Although he identified the next phase of the decolonial turn as the period of the neoliberal “Washington consensus” and structural adjustment of the late 1970s and 1980s, Ndlovu-Gatsheni mentioned the period only in passing. Most African scholars view this period as a moment of crisis in African studies, he explained, leading Kenyan political scientist Ali Mazuri to famously pose the question: “Who killed the African intellectual?”
Ndlovu-Gatsheni concurred with sociologist Julian Go’s conceptualization of the current postcolonial turn as two or three waves of scholarly ideas (or perhaps two waves and a “tail”). This turn has had a problematic encounter with African studies because it originated in European theories of post-modernism and post-structuralism and was thus critiqued as a “Eurocentric tale,” he remarked.

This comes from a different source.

as large, and by 0.2 with 60% more starts, which moved a mean of six sites by 0.1. Most hardly moved, and a few by 1 eV or more. Those starts moved HSE06's vertical levels by 0.4 eV, and formation energies in both HSE06 and r²SCAN by 0.2, apart from two sites in Si₃N₄. Where we compared them, HSE06's gaps of such cells lay from about 1.5 eV under measured ones (SiO₂ and AlN) to about 1 over (Nb₂O₅), so whether a level near an edge is in a real film's gap isn't settled.", "check_against_measurements": "In HSE06, eleven vertical levels in amorphous oxides were 0.9 eV from measured absorption, photoemission and detrapping energies (root mean square), which misses our bar of 0.6, though an absorption also has the attraction that these leave out. The error in a change was 1.2 eV, against 2.1 for predicting none. HSE06's thermodynamic levels in two silicate glasses failed against redox potentials in melts: under 80% of pairs were in order, and changes were worse than predicting none. A melt compensates each charge and these cells don't, and the errors follow the defect's charge, by about 1 eV for each unit.", "definitions": "A level is the Fermi level at which two relaxed charges are equal in energy, whatever barrier lies between them. A vertical level keeps the atoms of its first charge, and has no attraction between electron and hole. Each method's edges are its own highest filled and lowest empty levels of the same cell with nothing added. They can be tail states, and they and the film's own traps can lie on the miscoordinated atoms that a fast quench leaves. U is the level at which a charge gains an electron less that at which it loses one. It is given only at sites where every carrier is on or beside the defect, so its mean needn't be the difference of the mean levels. A carrier counts as spread if under about half of it lies in a sphere of 15 atoms' volume. So small a cell can't hold a shallow, hydrogen-like state. A state with no unpaired electron is spin-restricted. Each method has its own state of each charge, which is the lowest that it found, except that one with a spread carrier has to be 0.7 eV lower to count, and one with a carrier trapped elsewhere 0.5 eV. Charges that weren't tried can be lower, as the film itself can trap further carriers. A bond is any contact within 0.45 Å 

10.35, 36.97], [4.79, 11.37, 34.98], [2.91, 10.28, 34.78], [1.84, 12.17, 34.58], [3.14, 10.23, 32.59], [2.08, 12.12, 32.4], [0.19, 11.04, 32.26], [2.22, 12.12, 30.25], [1.21, 13.98, 29.98], [4.39, 9.85, 29.91], [0.63, 7.71, 39.55], [4.61, 6.6, 39.59], [3.59, 8.49, 39.28], [4.77, 6.56, 37.29], [3.72, 8.45, 37.16], [1.84, 7.36, 36.97], [3.97, 8.39, 34.98], [2.08, 7.3, 34.78], [1.02, 9.18, 34.58], [2.33, 7.23, 32.59], [1.25, 9.13, 32.42], [5.15, 8.04, 32.26], [1.43, 9.11, 30.3], [0.43, 10.96, 30.03], [3.59, 6.92, 29.78]], "largest_force_eV_per_A": 0.055}, "notes_on_the_results": {"warnings": ["r²SCAN all but closes CuInSe₂'s gap, so its edges are less sure.", "The Fermi level has reached r²SCAN's own conduction band, whose carriers hold it back, so the barriers are less sure. The edges are read just behind the relaxed atoms.", "A negative barrier's size isn't reliable, since the edges were corrected after the charge had settled, and the k-mesh misses the band's extremum. It means that there is little or no barrier, and that the other is about the gap.", "The joined cell has rearranged, moving an atom of Cu in CuInSe₂ by 1.8 Å, and another search could end elsewhere."]}, "run_times": ["structure search with the learned potential PET-MAD and D3 (217 atoms): 492 s on 16 vCPUs (AMD EPYC).", "r²SCAN+rVV10 potentials and edges of a bulk crystal in our DFT code (8 atoms): 10 s on 16 vCPUs (AMD EPYC).", "HSE06 band edges of a bulk crystal in our DFT code (8 atoms): 13 s on 16 vCPUs (AMD EPYC).", "r²SCAN+rVV10 relaxation of a slab in our DFT code, 2 runs (217 atoms): 743 to 1,910 s each on 60 vCPUs (AMD EPYC).", "r²SCAN+rVV10 single point of a slab in our DFT code, 2 runs (217 atoms): 377 to 550 s each on 60 vCPUs (AMD EPYC).", "r²SCAN+rVV10 relaxation of a slab in our DFT code, 3 runs (105 to 112 atoms): 241 to 391 s each on 16 vCPUs (AMD EPYC, Intel Xeon).", "r²SCAN+rVV10 single point of a slab in our DFT code, 3 runs (105 to 112 atoms): 136 to 400 s each on 16 vCPUs (AMD EPYC, Intel Xeon)."]}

Yet, said the historian, these theories introduced useful concepts for drilling deeper into decolonization. He pointed to such ideas as the invention of Africa and social construction, together with analyses of power that reach beyond a binary of domination and resistance, a “complexification” of relations between the metropole and the colonies, and notions of entanglements, hybridity and mimicry.
In Ndlovu-Gatsheni’s view, the epistemic task before African studies today involves rethinking how African universities are conceptualized, the curricula they offer, the languages in which they teach, the publishing requirements of faculty (e.g., articles in peer-reviewed international journals published in European languages) and even methodological standards.

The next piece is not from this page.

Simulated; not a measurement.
{"conductor": "RhAl (CsCl type)", "space_group": "Pm-3m (221)", "shape": "a free-standing (110) film", "atoms_in_the_bare_cut's_repeat": "Al2Rh2", "nominal_thickness_nm_at_r²SCAN's_lattice": 0.42, "series": ["The (110) films of RhAl (CsCl type)"], "about": "The ballistic conductance counts the channels that are open along the current, with the atoms at rest. It's the most that this perfect periodic structure could pass, with ideal contacts, and isn't a resistivity: a real line conducts far less once it's longer than a mean free path, and roughness can scatter its surface's states most.", "method": "Plane-wave PAW DFT in VASP, in r²SCAN, PBEsol, RPBE and PBEsol+SOC, at 450 eV, with the datasets Al and Rh_pv, about 15 Å of vacuum and no dipole correction. The structure is r²SCAN's, and in PBEsol and RPBE it's scaled evenly to that method's own bulk volume, without being relaxed again. PBEsol+SOC adds spin–orbit coupling to PBEsol's converged potential, without further self-consistency. The self-consistent run, which gives the work function, has a Gaussian smearing of 0.06 eV, and k-points that span 60 Å or more. In its fixed potential we took the bands and their slopes at 494 k-points in r²SCAN, on a mesh that is 2 times as fine near the Fermi level. Our own script then continued each level linearly across its cell of that mesh, found the chemical potential at 300 K, and averaged the number of open channels over the electrons' energies. The bulk's values are calculated likewise, along the same direction. The nominal thickness is that of a layer that holds the conductor's atoms at the bulk's mean volume for an atom. The excess energy is at 0 K, over as much of the bulk crystal as its atoms make. 1 fΩ m² is 10⁻¹⁵ Ω m², and one quantum is 77.5 µS.", "structure_found_by": "It's a flat cut through the crystal. It keeps r²SCAN's bulk lattice along its plane, in the shortest repeat. PBEsol relaxed all its atoms, both as cut and from a shaken start with no symmetry. The shaken one ended no lower, to within 4 meV, so r²SCAN then relaxed the other. Longer repeats and other packings weren't searched, so it needn't be the lowest form, and a real film might reconstruct or break up. r²SCAN's relaxation has 0.1 eV of smearing, and k-points that span 40 Å or more. With those it also tried a start with parallel moments and one with mixed signs. No moment of 0.1 μB stayed that lowers the cell by 3 meV, so the final runs start with no spin.", "tests": "Our sums gave free electrons' exact conductance within 1% in one, two and three dimensions, and that of model bands with a node or a small gap within about 4%. Several metals' bulk conductances are within about 1% of those that a second code, our DFT code, gave by another method, and CoSi's and CuAl2's within 3%. A finer mesh moved the bulks' by under 1%, and the semimetal NbAs's by 3%. In seven films, of Cu, Ru, Mo, NiAl, MoP, CoSi and NbAs, a cutoff of 600 eV, 5 Å more vacuum, denser k-points or a finer mesh for the bands moved r²SCAN's conductance by at most 1.1%, its excess energy by 0.4% and its work function by 0.03 eV (0.7%). Further tests on Cu's films found errors of about 0.03 eV (0.7%) in the work function, from the k-points or from a density that hadn't quite settled. Our sum can also miscount where a k-point falls near a crossing or a small gap: in 37 films of up to eight atoms, a mesh that is three or more times as fine near the Fermi level moved the main method's conductance by a median 0.6%, by over 3% in six and by up to 10%.", "lab_check": "The conductance hasn't been checked against measurements. The work functions missed our check, on 23 clean faces of ten elements, in films of 1.5 nm or more, against Derry, Kern and Worth's recommended values (as arXiv:1902.07811 quotes them). On average r²SCAN's were 0.28 eV (5.9%) off, PBEsol's 0.20 eV (4.2%) and RPBE's 0.41 eV (8.7%), mostly too low, where our mark was 5%. Their changes between faces were 39 to 44% off, against a mark of 35%, though about 89% had the right sign.", "results": {"r²SCAN": {"ballistic_conductance_along": {"[001]": {"in_quanta_of_2e2_over_h_per_nm_of_width": 4.76, "per_area_of_the_cross_section_per_fOhm_m2": 0.876, "the_bulk's_per_fOhm_m2": 0.469, "over_the_bulk's": 1.87, "quanta_with_the_chemical_potential_shifted_by_eV": {"-0.2": 5.47, "-0.1": 5.14, "+0.1": 4.64, "+0.2": 4.77}, "conductivity_over_the_bulk's_if_all_states_had_one_lifetime": 1.22}, "[1-10]": {"in_quanta_of_2e2_over_h_per_nm_of_width": 5.61, "per_area_of_the_cross_section_per_fOhm_m2": 1.03, "the_bulk's_per_fOhm_m2": 0.412, "over_the_bulk's": 2.51, "quanta_with_the_chemical_potential_shifted_by_eV": {"-0.2": 5.1, "-0.1": 5.45, "+0.1": 5.96, "+0.2": 6.61}, "conductivity_over_the_bulk's_if_all_states_had_one_lifetime": 1.94}}, "density_of_states_at_the_chemical_potential_per_eV_and_atom_of_the_conductor": 0.529, "the_bulk's_density_of_states": 0.217, "work_function_eV": 4.83, "excess_energy_eV_per_atom": 0.852, "excess_energy_per_nominal_surface_J_m2": 2.18}, "PBEsol": {"lengths_scaled_by": 0.9982, "ballistic_conductance_along": {"[001]": {"in_quanta_of_2e2_over_h_per_nm_of_width": 4.75, "per_area_of_the_cross_section_per_fOhm_m2": 0.875, "the_bulk's_per_fOhm_m2": 0.482, "over_the_bulk's": 1.81, "quanta_with_the_chemical_potential_shifted_by_eV": {"-0.2": 5.47, "-0.1": 5.13, "+0.1": 4.73, "+0.2": 4.86}, "conductivity_over_the_bulk's_if_all_states_had_one_lifetime": 1.2}, "[1-10]": {"in_quanta_of_2e2_over_h_per_nm_of_width": 5.63, "per_area_of_the_cross_section_per_fOhm_m2": 1.04, "the_bulk's_per_fOhm_m2": 0.423, "over_the_bulk's": 2.46, "quanta_with_the_chemical_potential_shifted_by_eV": {"-0.2": 5.13, "-0.1": 5.46, "+0.1": 6.12, "+0.2": 6.79}, "conductivity_over_the_bulk's_if_all_states_had_one_lifetime": 1.91}}, "density_of_states_at_the_chemical_potential_per_eV_and_atom_of_the_conductor": 0.541, "the_bulk's_density_of_states": 0.233, "work_function_eV": 4.87, "excess_energy_eV_per_atom": 0.874, "excess_energy_per_nominal_surface_J_m2": 2.24}, "RPBE": {"lengths_scaled_by": 1.0138, "ballistic_conductance_along": {"[001]": {"in_quanta_of_2e2_over_h_per_nm_of_width": 4.56, "per_area_of_the_cross_section_per_fOhm_m2": 0.827, "the_bulk's_per_fOhm_m2": 0.479, "over_the_bulk's": 1.73, "quanta_with_the_chemical_potential_shifted_by_eV": {"-0.2": 5.33, "-0.1": 4.94, "+0.1": 4.62, "+0.2": 4.71}, "conductivity_over_the_bulk's_if_all_states_had_one_lifetime": 1.13}, "[1-10]": {"in_quanta_of_2e2_over_h_per_nm_of_width": 5.44, "per_area_of_the_cross_section_per_fOhm_m2": 0.987, "the_bulk's_per_fOhm_m2": 0.42, "over_the_bulk's": 2.35, "quanta_with_the_chemical_potential_shifted_by_eV": {"-0.2": 4.9, "-0.1": 5.24, "+0.1": 6.02, "+0.2": 6.74}, "conductivity_over_the_bulk's_if_all_states_had_one_lifetime": 1.83}}, "density_of_states_at_the_chemical_potential_per_eV_and_atom_of_the_conductor": 0.558, "the_bulk's_density_of_states": 0.254, "work_function_eV": 4.63, "excess_energy_eV_per_atom": 0.718, "excess_energy_per_nominal_surface_J_m2": 1.79}, "PBEsol+SOC": {"lengths_scaled_by": 0.9982, "ballistic_conductance_along": {"[001]": {"in_quanta_of_2e2_over_h_per_nm_of_width": 4.7, "per_area_of_the_cross_section_per_fOhm_m2": 0.867, "the_bulk's_per_fOhm_m2": 0.478, "over_the_bulk's": 1.81, "quanta_with_the_chemical_potential_shifted_by_eV": {"-0.2": 5.51, "-0.1": 5.15, "+0.1": 4.71, "+0.2": 4.82}, "conductivity_over_the_bulk's_if_all_states_had_one_lifetime": 1.19}, "[1-10]": {"in_quanta_of_2e2_over_h_per_nm_of_width": 5.21, "per_area_of_the_cross_section_per_fOhm_m2": 0.96, "the_bulk's_per_fOhm_m2": 0.422, "over_the_bulk's": 2.28, "quanta_with_the_chemical_potential_shifted_by_eV": {"-0.2": 5.04, "-0.1": 5.26, "+0.1": 5.78, "+0.2": 6.51}, "conductivity_over_the_bulk's_if_all_states_had_one_lifetime": 1.72}}, "density_of_states_at_the_chemical_potential_per_eV_and_atom_of_the_conductor": 0.538, "the_bulk's_density_of_states": 0.234}}, "agreement_on_the_conductance_per_area": {"[001]": {"range_across_methods_as_percent_of_their_mean": 6, "it_is": "above the bulk's in every method"}, "[1-10]": {"range_across_methods_as_percent_of_their_mean": 8, "it_is": "above the bulk's in every method"}}, "inside_the_film": {"about": "In r²SCAN. The shares of the conductance along [001] weigh each state by its projections on the atoms' spheres, which favour d orbitals.", "layers": 2, "spacings_of_the_top_layers_in_the_bulk_and_here_A": [[2.105, 2.048]], "percent_of_the_conductance_by_layer_from_the_top": [["AlRh", 50.0], ["AlRh", 50.0]]}, "structure_in_r²SCAN": {"repeat_A": [[2.9774, 0.0, 0.0], [0.0, 4.2107, 0.0]], "currents'_directions": {"[001]": [1.0, 0.0, 0.0], "[1-10]": [0.0, 1.0, 0.0]}, "atoms_A": [["Al", 1.489, 0.0, 7.515], ["Rh", 0.0, 2.105, 7.537], ["Al", 1.489, 2.105, 9.585], ["Rh", 0.0, 0.0, 9.563]]}, "run_times": ["r²SCAN relaxation of a bulk crystal, in VASP, 2 runs (2 atoms): 19 to 41 s each on 16 vCPUs (AMD EPYC, Intel Xeon).", "r²SCAN bands of a bulk crystal, in VASP (2 atoms): 330 s on 16 vCPUs (AMD EPYC).", "PBEsol relaxation of a bulk crystal, in VASP, 2 runs (2 atoms): 8 to 13 s each on 16 vCPUs (AMD EPYC).", "PBEsol bands of a bulk crystal, in VASP (2 atoms): 99 s on 16 vCPUs (AMD EPYC).", "RPBE relaxation of a bulk crystal, in VASP, 2 runs (2 atoms): 7 to 17 s each on 16 vCPUs (Intel Xeon).", "RPBE bands of a bulk crystal, in VASP (2 atoms): 109 s on 16 vCPUs (AMD EPYC).", "PBEsol bands with spin–orbit coupling of a bulk crystal, in VASP (2 atoms): 433 s on 16 vCPUs (AMD EPYC).", "PBEsol relaxation of a film, in VASP, 2 runs (4 atoms): 34 to 80 s each on 16 vCPUs (Intel Xeon).", "r²SCAN relaxation of a film, in VASP (4 atoms): 107 s on 16 vCPUs (AMD EPYC).", "r²SCAN single point of a film, in VASP, 2 runs (4 atoms): 120 to 185 s each on 16 vCPUs (AMD EPYC).", "r²SCAN bands of a film, in VASP (4 atoms): 1,060 s on 16 vCPUs (Intel Xeon).", "r²SCAN single point of a bulk crystal, in VASP (2 atoms): 133 s on 16 vCPUs (Intel Xeon).", "PBEsol bands of a film, in VASP (4 atoms): 432 s on 16 vCPUs (AMD EPYC).", "PBEsol single point of a bulk crystal, in VASP (2 atoms): 116 s on 16 vCPUs (Intel Xeon).", "RPBE bands of a film, in VASP (4 atoms): 283 s on 16 vCPUs (AMD EPYC).", "RPBE single point of a bulk crystal, in VASP (2 atoms): 53 s on 16 vCPUs (Intel Xeon).", "PBEsol bands with spin–orbit coupling of a film, in VASP (4 atoms): 1,689 s on 16 vCPUs (Intel Xeon)."]}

“Instead of just relying on theories from somewhere, we need to make sure that we generate the concepts and the theories from Africa,” he said.

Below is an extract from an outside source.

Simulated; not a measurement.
{"formula": "NiRuGe4", "space_group": "I4/mcm", "property": "plasma frequency and Fermi velocity", "method": {"name": "r²SCAN", "program": "The DFT code and BoltzTraP2 26.3.1", "known_error": "In our tests on 28 metals, its plasma frequencies missed the measured ones by 13% in the median and were mostly too high, most of all in the magnets Fe and FeSn, at 1.7 and 2.6 times the measured."}, "notes": ["BoltzTraP2 interpolated the bands from 728 irreducible k-points. The sums over the Fermi surface are at 300 K, without spin–orbit coupling. The plasma frequency is Drude's, unscreened. All electrons are taken to have one mean free path λ, which isn't calculated. Correlations that make electrons heavier are left out."], "values": {"plasma_frequency_eV": 4.4, "rms_fermi_velocity_1e5_m_per_s": 5.5, "resistivity_times_mean_free_path_1e-16_ohm_m2": 15.3, "lowest_plasma_frequency_eV": 3.73, "highest_plasma_frequency_eV": 4.7, "resistivity_times_mean_free_path_along_best_axis_1e-16_ohm_m2": 13.7, "resistivity_times_mean_free_path_along_worst_axis_1e-16_ohm_m2": 20.1}, "structure": {"cell": {"a": 5.862, "c": 10.49}, "sites": [["Ni", "4c", 0, 0, 0], ["Ru", "4a", 0, 0, 0.25], ["Ge", "16l", 0.1528, 0.6528, 0.1268]], "relaxed_in": "r²SCAN", "starting_structure": "a calculated one from the Alexandria database"}, "ground_state": {"method": "r²SCAN", "program": "dft", "energy_above_hull_meV_per_atom": 136, "magnetic_order": "none"}, "notes_on_the_results": {"notes": ["The plasma frequency is 4.70 eV in the ab plane and 3.73 along c, with a root mean square of 4.40. On their own k-mesh, these sums have 0.37 states per eV and atom at the Fermi level.", "The resistivity times λ is 13.7 × 10⁻¹⁶ Ω m² in the ab plane and 20.1 along c, with a harmonic mean of 15.3."]}, "run_times": {"this_property": ["r²SCAN single point with band energies (12 atoms, 245 k-points, bands at 50 k-points): 27 s on 4 vCPUs (Intel Xeon).", "r²SCAN single point with band energies, 6 runs (12 atoms, 245 k-points): from 14 s (bands at 114 k-points) to 37 s (bands at 728 k-points) on 16 vCPUs (Intel Xeon), summing to 2.5 min.", "BoltzTraP2, band interpolation and Boltzmann transport, 4 runs (12 atoms, 4 bands): from 4 s (50 irreducible k-points) to 9 s (728 irreducible k-points) on 4 vCPUs (AMD EPYC), summing to 26 s.", "Together these used 44 vCPU-minutes."]}}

Ndlovu-Gatsheni observed that African scholars were returning to the ideas of [Kenyan writer] Ngũgĩ wa Thiong’o. “He was saying [that] we need to calmly and consciously look at what imperialism has been doing to us, to our view of ourselves in the universe. And he went on to say, when we talk about decolonization, we’re talking about the search for a liberating perspective within which to see ourselves clearly in relationship to ourselves and the other selves in the universe.
“[A]ll that we're trying to do is actually to make sure that we produce relevant knowledge. And also [that] we see ourselves clearly in the universe. And the only way you can see yourself clearly in any space where you are standing, [is to] know where you are standing,” commented the historian.
When asked if the decolonial turn necessarily involved issues of gender and the work of women scholars, Ndlovu-Gatsheni responded, “The short answer is that there is no decolonization without de-patronization. Patriarchy was part and parcel of coloniality… there is no way you can turn that upside down without doing deeper, serious work of de-patronizing.”
* Ndlovu-Gatsheni drew explicit links between his concept of “cognitive empire” and similar ideas expressed by other African scholars and writers, such Ngũgĩ wa Thiong’o’s “metaphysical empire” and “colonization of the mind,” V.Y. Mudmbe’s “colonial library,” Robert Gildea’s “empire of the mind,” Ashis Nandy’s “intimate empire/ intimate enemy” and Aníbal Quijano’s “colonality of power” and the work of other Latin American scholars on the coloniality of knowledge.